The durable argument was added.
In the SQL standards, each SQL query starts a transaction, unless one is already active. Such transactions must then be explicitly committed or rolled back.
This isn't always convenient for application developers. To alleviate this problem, most databases provide an autocommit mode. When autocommit is turned on and no transaction is active, each SQL query gets wrapped in its own transaction. In other words, not only does each such query start a transaction, but the transaction also gets automatically committed or rolled back, depending on whether the query succeeded.
PEP 249, the Python Database API Specification v2.0, requires autocommit to be initially turned off. Django overrides this default and turns autocommit on.
To avoid this, you can deactivate the transaction management, but it isn't recommended.
You can totally disable Django's transaction management for a given database
by setting AUTOCOMMIT to False in its
configuration. If you do this, Django won't enable autocommit, and won't
perform any commits. You'll get the regular behavior of the underlying
database library.
This requires you to commit explicitly every transaction, even those started by Django or by third-party libraries. Thus, this is best used in situations where you want to run your own transaction-controlling middleware or do something really strange.
Sometimes you need to perform an action related to the current database transaction, but only if the transaction successfully commits. Examples might include a Celery task, an email notification, or a cache invalidation.
Django provides the on_commit() function to register callback functions
that should be executed after a transaction is successfully committed:
Pass any function (that takes no arguments) to on_commit():
from django.db import transaction
def do_something():
pass # send a mail, invalidate a cache, fire off a Celery task, etc.
transaction.on_commit(do_something)
You can also wrap your function in a lambda:
transaction.on_commit(lambda: some_celery_task.delay('arg1'))
The function you pass in will be called immediately after a hypothetical
database write made where on_commit() is called would be successfully
committed.
If you call on_commit() while there isn't an active transaction, the
callback will be executed immediately.
If that hypothetical database write is instead rolled back (typically when an
unhandled exception is raised in an atomic() block), your function will
be discarded and never called.
Savepoints (i.e. nested atomic() blocks) are handled correctly. That is,
an on_commit() callable registered after a savepoint (in a nested
atomic() block) will be called after the outer transaction is committed,
but not if a rollback to that savepoint or any previous savepoint occurred
during the transaction:
with transaction.atomic(): # Outer atomic, start a new transaction
transaction.on_commit(foo)
with transaction.atomic(): # Inner atomic block, create a savepoint
transaction.on_commit(bar)
# foo() and then bar() will be called when leaving the outermost block
On the other hand, when a savepoint is rolled back (due to an exception being raised), the inner callable will not be called:
with transaction.atomic(): # Outer atomic, start a new transaction
transaction.on_commit(foo)
try:
with transaction.atomic(): # Inner atomic block, create a savepoint
transaction.on_commit(bar)
raise SomeError() # Raising an exception - abort the savepoint
except SomeError:
pass
# foo() will be called, but not bar()
On-commit functions for a given transaction are executed in the order they were registered.

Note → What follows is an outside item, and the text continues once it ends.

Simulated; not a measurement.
{"formula": "Tl4Ra3O9", "space_group": "R32", "property": "refractive index and optical absorption", "method": {"name": "r²SCAN by independent particles, moved to HSE06's gap, without excitons, local fields, phonons or spin–orbit coupling", "program": "dft"}, "notes": ["The remaining notes are on the crystal's structure and ground state.", "Nearly all the compounds of Ra from which the hull is built are copies of like elements' compounds, so a missing competing phase is likelier than usual."], "caution": "Some of these results are doubtful; see the notes after them.", "values": {"refractive_index_at_589_nm": null, "onset_of_direct_absorption_at_1_per_μm_eV": null}, "structure": {"cell": {"a": 6.142, "c": 25.575}, "sites": [["Tl", "6c", 0, 0, 0.1598], ["Tl", "6c", 0, 0, 0.2822], ["Ra", "3a", 0, 0, 0], ["Ra", "6c", 0, 0, 0.4196], ["O", "9d", 0.4507, 0, 0], ["O", "18f", 0.0124, 0.5492, 0.4431]], "relaxed_in": "r²SCAN", "starting_structure": "a guess, made by putting other elements into another crystal's structure, with its cell estimated from like compounds, by learned potentials and a fit to DFT's volumes"}, "ground_state": {"method": "r²SCAN", "program": "dft", "energy_above_hull_meV_per_atom": 38, "magnetic_order": "none"}, "notes_on_the_results": {"notes": ["The unshifted direct gap is under 0.15 eV. The dipoles grow as one over that gap, and a shift doesn't shrink them, so the absorption near the edge can be far too high. So none of the figures in these notes is given as a value.", "Optical spectrum by independent particles, in the DFT code with r²SCAN, without excitons, local fields, phonons or spin–orbit coupling. Every transition is moved up by 0.51 eV, which makes the least direct gap 0.59 eV, as in HSE06. That is also its band gap, to within 0.02 eV.", "The transition across r²SCAN's least direct gap, at Γ, is weak: its Kane energy 2|p|²/m is 0.02 eV, as a mean over polarisations (0.03 across c and 0.00 along c). That is summed over the 2 transitions within about 0.03 eV of the lowest. The first one at that point whose mean Kane energy is 1 eV or more lies 0.68 eV higher.", "Averaged over polarisations, absorption reaches 1 per μm (10⁴ cm⁻¹) at 1.27 eV, which is 0.69 eV above the band gap of 0.58 eV, and 10 per μm at 2.15 eV. At 589 nm (2.10 eV) it is 9.7 per μm. Direct absorption that is under 1 per μm, but can still matter in a thick piece, begins at the least direct gap of 0.59 eV.", "Some polarisation reaches 1 per μm at 1.26 eV, and at 1.70 eV all of them do, a spread of 0.44 eV. By axis, it is first reached at 1.26 eV across c and 1.70 eV along c.", "Up to 8 eV, the mean ε₂, smoothed by 0.1 eV, has peaks of 3.3 at 3.7 eV, 3.6 at 5.0 eV and 3.9 at 7.0 eV.", "With the ions held, the mean permittivity is 6.07 in the static limit, for a long-wave index of 2.46 and a birefringence of 0.020. At 589 nm the mean refractive index is 2.57 (2.47 across c and 2.75 along c), with a birefringence of 0.284. That photon's energy lies above the direct gap, so the index there is the real part of a complex one, and can change fast with the wavelength. The mean index doesn't rise from 656 nm to 486, where it is 2.62 and 2.50, so it has no Abbe number.", "Sunlight (AM1.5G) offers 63.0 mA/cm² above the band gap of 0.58 eV, of which a film 500 nm thick on a mirror, with no reflection at its front, absorbs 40.2. With only the radiative loss of a perfect absorber with that gap, the film's efficiency would be 11.3%.", "The shift exceeds the gap that it corrects, so the strength of the absorption near the edge is uncertain. With Tl, spin–orbit coupling could lower the edge by anything from almost nothing to about 1.2 eV, and no value from this spectrum is corrected for that. If p, d or f levels of Tl form a band edge, spin–orbit coupling mixes them, which can brighten a weak or forbidden transition, though not one that parity forbids, and can shrink the spread between polarisations.", "The remaining notes are on the crystal's structure and ground state.", "In r²SCAN, a gap as narrow as this crystal's is often half the real one, or less.", "Spin–orbit coupling takes the ground state's density of states at the Fermi level from 0.00 to 0.08 per eV per atom."], "on_the_method": {"known_error": "Our tests don't cover a spectrum that fails its checks."}}, "run_times": {"this_property": ["HSE06 single point with band energies, 2 runs (16 atoms, 49 k-points): 39 s (bands at 4 k-points) and 58 s (bands at 3 k-points) on 32 vCPUs (Intel Xeon).", "r²SCAN single point with independent-particle optics, 2 runs (16 atoms, 196 k-points): 70 s (1 k-point for the optics, 35 empty bands) and 24 min (71 empty bands, k·p interpolation between the k-points) on 4 vCPUs (Intel Xeon).", "Together these used 2.5 vCPU-hours."]}}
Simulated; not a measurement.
{"formula": "GeSb4Te6S", "space_group": "P-3m1", "property": "surface energy and band edges", "of": {"face": "(0 0 0 1)", "terminations": ["Te, with Sb at 1.72 Å and Te at 3.75 Å beneath it as cut", "Te, with Sb at 1.72 Å and S at 3.35 Å beneath it as cut"]}, "method": {"name": "r²SCAN+rVV10 on a slab, with HSE06 for the band edges that are marked so", "program": "dft", "known_error": "In our tests on ten faces, ionisation energies were on average 0.4 eV off in HSE06 and 0.8 in r²SCAN, and up to 1.1 and 1.7 too low (MgO), and seven faces' affinities 0.3 and 0.4 eV off on average, and up to 0.9 and 1.2; the surface energy is untested."}, "notes": ["Layers, chains or molecules can stay where the learned potential left them, with forces under the limit, so the outer atoms' moves are unsure.", "The cut breaks no bond between nearest neighbours.", "The slab's two sides differ, so its energy and stress are their means, and any pair of numbers is in the order of the terminations.", "The slab is bare and stoichiometric. A learned potential (PET-OMat) chose its cut and starting positions, from which r²SCAN+rVV10 relaxed it, with its middle held. A reconstruction may have been missed.", "The remaining notes are on the crystal's structure and ground state.", "Without spin–orbit coupling, a narrow gap in r²SCAN+rVV10 of a compound of Sb, Te, Hg or Tl can be too wide as well as too narrow.", "With spin–orbit coupling a gap in r²SCAN+rVV10 is usually too narrow, so it needn't be nearer the real one than the gap without."], "caution": "Some of these results are doubtful; see the notes after them.", "structure": {"cell": {"a": 4.217, "c": 23.745}, "sites": [["Ge", "1a", 0, 0, 0], ["Sb", "2d", "1/3", "2/3", 0.1566], ["Sb", "2d", "1/3", "2/3", 0.4313], ["Te", "2c", 0, 0, 0.229], ["Te", "2d", "1/3", "2/3", 0.6412], ["Te", "2d", "1/3", "2/3", 0.9288], ["S", "1b", 0, 0, 0.5]], "relaxed_in": "r²SCAN+rVV10", "starting_structure": "a calculated one, made by putting other elements into a structure from the Materials Project or the Crystallography Open Database and relaxing it with the learned potential PET-OMat", "slab": {"atoms": 24, "thickness_A": 47.5, "surface_cell": {"a": 4.22, "b": 4.22, "gamma": 120.0}}}, "values": {"mean_surface_energy_J_per_m2": 0.16, "cleavage_energy_meV_per_A2": 20.3, "ionisation_energy_eV": [4.57, 4.63], "electron_affinity_eV": [4.27, 4.34], "ionisation_energy_hse06_eV": [4.66, 4.7], "electron_affinity_hse06_eV": [4.18, 4.23], "mean_tensile_surface_stress_averaged_over_directions_N_per_m": 0.1, "outer_atoms_move_out_from_slab_middle_A": [{"Te": -0.01}, {"Te": 0.01}]}, "ground_state": {"method": "r²SCAN+rVV10", "program": "dft", "energy_above_hull_meV_per_atom": 18, "magnetic_order": "none"}, "notes_on_the_results": {"notes": ["The values leave out spin–orbit coupling, which takes the crystal's gap from 0.29 to 0.00 eV, and can move both band edges. If it inverts the bands, the real face may have states that cross the gap."]}, "run_times": {"this_property": ["The learned potential PET-OMat, first guess at the structure, which DFT may not use (12 atoms): 9 s on 4 vCPUs (Intel Xeon).", "The learned potential PET-OMat, screening and relaxations of candidate slabs (at most 128 atoms, 14 faces): 6.7 min on 16 vCPUs (AMD EPYC).", "r²SCAN+rVV10 single point, 2 runs (24 atoms, 49 k-points, cell with vacuum): 16 to 18 s each on 16 vCPUs.", "r²SCAN+rVV10 single point, 3 runs (12 atoms): from 9 s (16 k-points, cell with vacuum) to 14 s (49 k-points, cell with vacuum) on 4 vCPUs (AMD EPYC), summing to 36 s.", "r²SCAN+rVV10 relaxation in a fixed cell, 2 runs (36 k-points, cell with vacuum): 11 s (12 atoms, 4 steps) and 52 s (24 atoms, 6 steps) on 16 vCPUs (Intel Xeon).", "r²SCAN+rVV10 single point with band energies (24 atoms, 49 k-points, bands at 16 k-points, cell with vacuum): 31 s on 16 vCPUs (Intel Xeon).", "r²SCAN+rVV10 single point with band energies (12 atoms, 98 k-points, bands at 1 k-point): 13 s on 4 vCPUs (AMD EPYC).", "HSE06 single point with band energies, 4 runs (12 atoms, 98 k-points): from 66 s (bands at 5 k-points) to 1.7 min (bands at 9 k-points) on 16 vCPUs, summing to 5.5 min.", "HSE06 single point (12 atoms, 16 k-points, cell with vacuum): 23 s on 16 vCPUs (AMD EPYC).", "Together these used 4.0 vCPU-hours."]}}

If one on-commit function within a given transaction raises an uncaught
exception, no later registered functions in that same transaction will run.
This is the same behavior as if you'd executed the functions sequentially
yourself without on_commit().
Your callbacks are executed after a successful commit, so a failure in a
callback will not cause the transaction to roll back. They are executed
conditionally upon the success of the transaction, but they are not part of
the transaction. For the intended use cases (mail notifications, Celery tasks,
etc.), this should be fine. If it's not (if your follow-up action is so
critical that its failure should mean the failure of the transaction itself),
then you don't want to use the on_commit() hook. Instead, you may want
two-phase commit such as the psycopg Two-Phase Commit protocol support and the optional Two-Phase Commit Extensions in the
Python DB-API specification.
Callbacks are not run until autocommit is restored on the connection following the commit (because otherwise any queries done in a callback would open an implicit transaction, preventing the connection from going back into autocommit mode).
When in autocommit mode and outside of an atomic() block, the function
will run immediately, not on commit.
On-commit functions only work with autocommit mode
and the atomic() (or ATOMIC_REQUESTS) transaction API. Calling on_commit() when
autocommit is disabled and you are not within an atomic block will result in an
error.
Django's TestCase class wraps each test in a transaction
and rolls back that transaction after each test, in order to provide test
isolation. This means that no transaction is ever actually committed, thus your
on_commit() callbacks will never be run.
You can overcome this limitation by using
TestCase.captureOnCommitCallbacks(). This captures your
on_commit() callbacks in a list, allowing you to make assertions on them,
or emulate the transaction committing by calling them.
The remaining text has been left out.